Supplied passage »
......

PEP 538: add Background section on locale handling

2017-01-03 15:19:37 +10:00 · 2017-01-03 15:19:37 +10:00 · c99c42e066
parent cd6e6d838d
commit c99c42e066
1 changed files with 86 additions and 11 deletions
--- a/pep-0538.txt
+++ b/pep-0538.txt
@ -38,8 +38,66 @@ may also choose to opt in to this behaviour for earlier Python 3.x releases by
 applying the necessary changes as a downstream patch to those versions.


-Specification
-=============
+Background
+==========
+
+While the CPython interpreter is starting up, it may need to convert from
+the ``char *`` format to the ``wchar_t *`` format, or from one of those formats
+to ``PyUnicodeObject *``, before its own text encoding handling machinery is
+fully configured. It handles these cases by relying on the operating system to
+do the conversion and then ensuring that the text encoding name reported by
+``sys.getfilesystemencoding()`` matches the encoding used during this early
+bootstrapping process.
+
+On Mac OS X, this is straightforward, as Apple guarantees that these operations
+will always use UTF-8 to do the conversion.
+
+On Windows, the limitations of the ``mbcs`` format used by default in these
+conversions proved sufficiently problematic that PEP 528 and PEP 529 were
+implemented to bypass the operating system supplied interfaces for binary data
+handling and force the use of UTF-8 instead.
+
+On non-Apple \*nix systems however, these operations are handled using the C
+locale system, which has the following characteristics [4_]:
+
+* by default, all processes start in the ``C`` locale, which uses ``ASCII``
+  for these conversions. This is almost never what anyone doing multilingual
+  text processing actually wants (including CPython)
+* calling ``setlocale(LC_ALL, "")`` reconfigures the active locale based on
+  the locale categories configured in the current process environment
+* if the locale requested by the current environment is unknown, or no specific
+  locale is configured, then the default ``C`` locale will remain active
+
+The specific locale category that covers the APIs that CPython depends on is
+``LC_CTYPE``, which applies to "classification and conversion of characters,
+and to multibyte and wide characters" [5_]. Accordingly, CPython includes the
+following key calls to ``setlocale``:
+
+* in ``Py_Initialize``, CPython calls ``setlocale(LC_CTYPE, "")``, such that
+  the configured locale settings for that category *always* match those set in
+  the environment. It does this unconditionally, and it *doesn't* revert the
+  process state change in ``Py_Finalize``
+* in the main ``python`` binary, CPython calls ``setlocale(LC_ALL, "")`` to
+  configure the entire C locale subsystem according to the process environment.

......

Assignment » According to the commit page on PEP 538, which locale category covers the APIs that CPython depends on?

Dataset content »
......

Simulation summary

## HNMe2 adsorbed on Si0.5Ge0.5(100), with OH on each dimer's Si and H on its Ge, on alternate sides of the row, undissociated, 0.82 molecules/nm²
RPBE-D3//r2SCAN+rVV10 results
remark: not checked against measurements; one random arrangement of the alloy
binding energy to the surface (negative if bound): -0.78 eV

## HexSH adsorbed on Si(100)-(2×1), with one Cl on each dimer atom, undissociated, 0.85 molecules/nm²
rev-vdW-DF2//r2SCAN+rVV10 results
remark: not checked against measurements
binding energy to the surface (negative if bound): -0.44 eV

## Zr(NMe2)4 adsorbed on amorphous SiO2 with 4.1 Si-CH3 per nm², undissociated, 0.69 molecules/nm²
rev-vdW-DF2//r2SCAN+rVV10 results
remark: not checked against measurements; one small patch, and a learned potential made the glass
binding energy to the surface (negative if bound): -0.76 eV

## SiCl3OH adsorbed on Si-terminated hexagonal MoSi2(10-11)
r2SCAN+rVV10//rev-vdW-DF2 results
remark: the same calculation in rev-vdW-DF2 missed its lab check
ΔE$_{ads}$ (negative for stable adsorption): -0.57 eV
formation energy w.r.t. H$_{2}$O(g) + SiH$_{4}$(g) + HCl(g) + H$_{2}$(g): -4.05 eV

## F(ads) on Mo(110) predosed with F to 7.1 atoms per nm², lateral cell area: 1.12 nm²
RPBE//rev-vdW-DF2 results
remark: the same calculation in rev-vdW-DF2 missed its lab check on clean surfaces; the layer rearranges into a higher form than its reference, and a lower one may exist
ΔE$_{ads}$ (negative for stable adsorption): -4.22 eV
E$_{ads}$ − E$_{ads}$(clean surface), positive if weaker: 0.39 eV

## HfCl$_{4}$/Ge(100)-(2×1) with SH and H on opposite ends of each dimer and every SH on the same side of the row, undissociated, 0.78 molecules/nm²
HSE06-D3//r2SCAN+rVV10 results
remark: not checked against measurements
binding energy to the surface (negative if bound): -1.11 eV

## CO adsorption on fluorinated bixbyite In$_{2}$O$_{3}$(111), bridging F coverage 3.4 nm⁻², undissociated, 0.56 molecules/nm²
rev-vdW-DF2//r2SCAN+rVV10 results
remark: not checked against measurements; a bond of the surface opens
binding energy to the surface (negative if bound): -0.26 eV

## adsorbed HCl on hydroxylated hexagonal-phase La$_{2}$O$_{3}$(0001) with a hydroxyl density of 10.0 OH nm⁻², undissociated, 0.83 molecules/nm²
ωB97M-V//r2SCAN+rVV10 results
remark: not checked against measurements; one of several forms of this termination; the surface is metastable, as it has a lower form; at best metastable, as a reacted form is lower in r2SCAN+rVV10
binding energy to the surface (negative if bound): -0.17 eV

## H$_{2}$S adsorbed on the clean α-Al$_{2}$O$_{3}$(1$\bar{1}$02) surface, undissociated, 0.82 molecules/nm²
r2SCAN+rVV10 results
remark: not checked against measurements; at best metastable, as a reacted form is lower in r2SCAN+rVV10
binding energy to the surface (negative if bound): -0.83 eV

## H2Se adsorbed on β-Si3N4(0001) with 6.0 NH2 and 6.0 NH per nm², coverage 0.67 per nm², intact
HSE06-D3//r2SCAN+rVV10 results
remark: not checked against measurements; at best metastable, as a reacted form is lower in r2SCAN+rVV10
binding energy to the surface (negative if bound): -0.37 eV

## SiH3N(CH3)2 adsorbed on Si-terminated Mo3Si(110)
r2SCAN+rVV10//rev-vdW-DF2 results
remark: the same calculation in rev-vdW-DF2 missed its lab check
ΔE$_{ads}$ (negative for stable adsorption): -2.46 eV
formation energy w.r.t. CH$_{4}$(g) + NH$_{3}$(g) + SiH$_{4}$(g) + H$_{2}$(g): -0.61 eV

## clean monoclinic HfO2(001) substrate after AlCl3 adsorption, coverage 0.95 per nm², intact
rev-vdW-DF2//r2SCAN+rVV10 results
remark: not checked against measurements; counts from the monomer, though the vapour can be largely dimers; the surface is metastable, as it has a lower form; at best metastable, as a reacted form is lower in r2SCAN+rVV10
binding energy to the surface (negative if bound): -3.08 eV

## SiI$_{3}$N(CH$_{3}$)$_{2}$ adsorbed on the Si-terminated (112) surface of tetragonal WSi$_{2}$
optB88-vdW//rev-vdW-DF2 results
remark: the same calculation in rev-vdW-DF2 missed its lab check
ΔE$_{ads}$ (negative for stable adsorption): -1.30 eV
ΔE$_{f}$ (references: CH$_{4}$(g), NH$_{3}$(g), SiH$_{4}$(g), HI(g), H$_{2}$(g)): -2.06 eV

## cyclo[C(CH$_{2}$CH$_{3}$)CH$_{2}$CH$_{2}$CH$_{2}$CH] on Ru/Si-terminated CsCl-type RuSi(110)
RPBE//rev-vdW-DF2 results
remark: the same calculation in rev-vdW-DF2 missed its lab check
ΔE$_{ads}$ (negative for stable adsorption): 0.56 eV
formation energy w.r.t. CH$_{4}$(g) + H$_{2}$(g): 7.36 eV

## HNMe2 adsorbed on chlorinated rutile TiO2(110), with 2.6 terminal Cl and 2.6 bridging Cl per nm², undissociated, 0.87 molecules/nm²
r2SCAN+rVV10 results
remark: not checked against measurements; depends on the slab's thickness
binding energy to the surface (negative if bound): -1.63 eV

## ZrCl4 adsorbed on bare GaN(10-10), coverage 1.01 per nm², intact
RPBE-D3//r2SCAN+rVV10 results
remark: not checked against measurements
binding energy to the surface (negative if bound): -3.53 eV

## CH$_{3}$NHCHCH$_{2}$_ads on ruthenium (0001)
optB88-vdW//rev-vdW-DF2 results
remark: the same calculation in rev-vdW-DF2 missed its lab check
ΔE$_{ads}$ (negative for stable adsorption): -1.97 eV
reaction energy to form it from the gases CH$_{4}$, NH$_{3}$ and H$_{2}$: 1.60 eV

## AlMe3 adsorbed on TiN(111), with a full layer of O in the places of the next N, undissociated, 1.08 molecules/nm²
rev-vdW-DF2 results
remark: not checked against measurements; an idealized termination; counts from the monomer, though the vapour can be largely dimers; at best metastable, as a reacted form is lower in r2SCAN+rVV10; a bond of the surface opens
binding energy to the surface (negative if bound): -0.91 eV

## CH$_{2}$F$_{2}$ adsorbed on the clean Si-Co-Si-terminated CoSi$_{2}$(111) surface, undissociated, 0.91 molecules/nm²
vdW-DF2 results
remark: not checked against measurements
binding energy to the surface (negative if bound): -0.19 eV

## cyclo[CH$_{2}$CH$_{2}$CH$_{2}$CH$_{2}$CH$_{2}$CH$_{2}$CHCH] surface species on iridium (211)
RPBE//rev-vdW-DF2 results
remark: the same calculation in rev-vdW-DF2 missed its lab check
ΔE$_{ads}$ (negative for stable adsorption): -1.12 eV
formation energy w.r.t. CH$_{4}$(g) + H$_{2}$(g): 6.94 eV

## freestanding monolayer h-BN with adsorbed HBr, undissociated, 0.74 molecules/nm²
RPBE-D3//r2SCAN+rVV10 results
remark: not checked against measurements
binding energy to the surface (negative if bound): -0.21 eV

## MeOH adsorbed on bare monoclinic WO3(001), coverage 0.92 per nm², intact
r2SCAN+rVV10 results
binding energy to the surface (negative if bound): -1.37 eV

## BCl3 adsorbed on bare MgO(100), coverage 0.71 per nm², intact
RPBE-D3//r2SCAN+rVV10 results
remark: not checked against measurements; a bond of the surface opens
binding energy to the surface (negative if bound): -2.05 eV

## SiMe3(NEt2) adsorbed on bare Cu2O(111), undissociated, 0.81 molecules/nm²
r2SCAN+rVV10 results
remark: not checked against measurements; the surface is metastable, as it has a lower form
binding energy to the surface (negative if bound): -1.60 eV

......

Result of this task » LC_CTYPE